Monday, May 13, 2013

The Associated Press Phone Records Subpoenaed by Federal Government


The Justice Department executed the nitty-gritty here:

                     The records obtained by the Justice Department listed incoming and outgoing calls, and the duration of each call, for the work and personal phone numbers of individual reporters, general AP office numbers in New York, Washington and Hartford, Conn., and the main number for AP reporters in the House of Representatives press gallery, according to attorneys for the AP.

A release from the Associated Press notes that President and CEO Gary Pruitt has denounced the action in a May 13 letter:
                    “There can be no possible justification for such an overbroad collection of the telephone communications of The Associated Press and its reporters. These records potentially reveal communications with confidential sources across all of the newsgathering activities undertaken by the AP during a two-month period, provide a road map to AP’s newsgathering operations, and disclose information about AP’s activities and operations that the government has no conceivable right to know.”

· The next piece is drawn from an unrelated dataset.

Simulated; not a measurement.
{"formula": "KCeTe2", "space_group": "R-3m", "property": "relaxed structure and formation energy", "method": {"name": "r²SCAN+rVV10", "program": "dft", "known_error": "On compounds with a large volume per atom in our tests, it missed measured formation enthalpies by 0.06 eV per atom and volumes by 1.7% on average. Its competing phases and elements may have used any of our builds. Put on one zero, their energies agreed within 0.13 meV per atom in nine of ten, but about one magnetic run in fifty ended in another state."}, "notes": ["A learned potential took the relaxation's first steps, and DFT finished it. No distortion of lower symmetry was looked for, except any that an order of spins or orbitals brings, so the crystal may be unstable against one.", "The values with spin–orbit coupling rest on a further run, with no atom moved and the spins started along c. All the others leave it out.", "The hull is built from a list of measured and predicted phases of these elements, in the same method. Most of those were relaxed by a learned potential and then loosely by DFT, which in a few left the potential's cell as it was.", "The formation energy is relative to bcc K, fcc Ce and trigonal Te.", "Our list of phases has no other structure of this formula, so none was compared.", "r²SCAN leaves the 4f electron of trivalent Ce at the Fermi level, which can make an insulator a metal. A partly filled 4f shell has several states in r²SCAN, and a calculation can end in one that is up to 0.1 eV per atom above the lowest.", "Its gap is called direct or indirect in the zone of the magnetic cell, which is twice as large as the crystal's primitive cell and folds its bands.", "r²SCAN+rVV10 can choose the wrong magnetic order, or give one to a crystal that really has none.", "The moment on Ce is the spin alone, without the orbital moment, which opposes the spin and is usually larger."], "caution": "Some of these results are doubtful; see the notes after them.", "structure": {"cell": {"a": 4.645, "c": 24.211}, "sites": [["K", "3a", 0, 0, 0], ["Ce", "3b", 0, 0, 0.5], ["Te", "6c", 0, 0, 0.2395]], "relaxed_in": "r²SCAN+rVV10", "before_relaxation": {"source": "a calculated one from the Open Quantum Materials Database", "space_group": "R-3m", "cell": {"a": 4.697, "c": 24.849}, "sites": [["K", "3a", 0, 0, 0], ["Ce", "3b", 0, 0, 0.5], ["Te", "6c", 0, 0, 0.2384]]}}, "values": {"formation_energy_eV_per_atom": -1.667, "energy_above_hull_meV_per_atom": 0, "cohesive_energy_eV_per_atom": 4.24, "band_gap_eV": 1.0, "gap_is_direct": true, "least_direct_gap_eV": 1.0, "density_g_per_cm3": 4.78, "volume_Å3_per_atom": 37.71, "magnetic_order": "antiferromagnetic", "kind_of_order_is_decided_in_this_method": true, "net_moment_μB_per_formula_unit": 0.0, "formation_energy_with_spin_orbit_eV_per_atom": -1.659, "band_gap_with_spin_orbit_eV": 0.93, "dimensions_of_bonding": 3, "is_polar": false, "nearest_neighbours_Å": {"Ce–Te": 3.21, "K–Te": 3.51}, "neighbours": {"K": "6 Te at 3.51 Å [KTe₆ octahedron, angles 83 to 97°]", "Ce": "6 Te at 3.21 Å [CeTe₆ octahedron]", "Te": "3 Ce at 3.21 Å and 3 K at 3.51 Å"}, "lowest_mixture_of_other_formulas": [{"formula": "Ce2Te3", "space_group": "Pnma", "share_of_atoms": 0.625, "formation_energy_eV_per_atom": -1.74, "structure_is_from": "the Materials Project"}, {"formula": "K2Te", "space_group": "Fm-3m", "share_of_atoms": 0.375, "formation_energy_eV_per_atom": -1.205, "structure_is_from": "the Materials Project"}], "energy_above_that_mixture_meV_per_atom": -127}, "notes_on_the_results": {"notes": ["Through its 6 Te, Ce shares edges with 6 Ce. That count leaves out K.", "The relaxed crystal is itself among the listed phases, one built by analogy with a form of KNdTe₂.", "Beside the open 4f shell of trivalent Ce, the gap in r²SCAN+rVV10 usually opens at the 4f levels, and one of this size was typically a third of HSE06's in our tests."]}, "run_times": {"relaxation_and_ground_state": ["The learned potential PET-MAD, first guess at the structure, which DFT may not use (4 atoms): 12 s on 4 vCPUs (AMD EPYC).", "r²SCAN+rVV10 single point, 9 runs (spin-polarised): from 12 s to 5.6 min (both of those: 4 atoms, 196 k-points, light settings) on 4 vCPUs, summing to 16 min.", "r²SCAN+rVV10 single point, 2 runs (8 atoms, 196 k-points, spin-polarised, light settings): 15 to 24 s each on 16 vCPUs.", "r²SCAN+rVV10 relaxation, 5 runs (spin-polarised): from 35 s (8 atoms, 128 k-points, 2 steps) to 3.0 min (8 atoms, 80 k-points, 6 steps) on 16 vCPUs, summing to 7.1 min.", "r²SCAN+rVV10 single point (4 atoms, 338 k-points, light settings): 15 s on 4 vCPUs (Intel Xeon).", "r²SCAN+rVV10 single point, 2 runs (8 atoms, 100 k-points, spin-polarised, light settings): 11 to 12 s each on 16 vCPUs.", "r²SCAN+rVV10 single point with band energies, 2 runs (8 atoms, 128 k-points, spin-polarised): 43 s (bands at 25 k-points) and 55 s (bands at 85 k-points) on 16 vCPUs (Intel Xeon).", "r²SCAN+rVV10 single point with band energies (8 atoms, 25 k-points, bands at 10 k-points, spin-polarised): 67 s on 4 vCPUs (Intel Xeon).", "r²SCAN+rVV10+SOC single point with band energies (8 atoms, 25 k-points, bands at 10 k-points): 97 s on 16 vCPUs (Intel Xeon).", "Together these used 4.2 vCPU-hours."]}}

“We regard this action by the Department of Justice as a serious interference with AP’s constitutional rights to gather and report the news.”

The AP’s story on the matter doesn’t state what, precisely, the Justice Department was seeking in the operation. However, it does note that the department’s prosecutor in Washington” is conducting a criminal investigation into who may have leaked information contained in a May 7, 2012, AP story about a foiled terror plot. The story disclosed details of a CIA operation in Yemen that stopped an al Qaeda plot in the spring of 2012 to detonate a bomb on an airplane bound for the United States.” Six AP staffers who worked on that story were “among the journalists whose April-May 2012 phone records were seized by the government,” notes the AP story by Mark Sherman.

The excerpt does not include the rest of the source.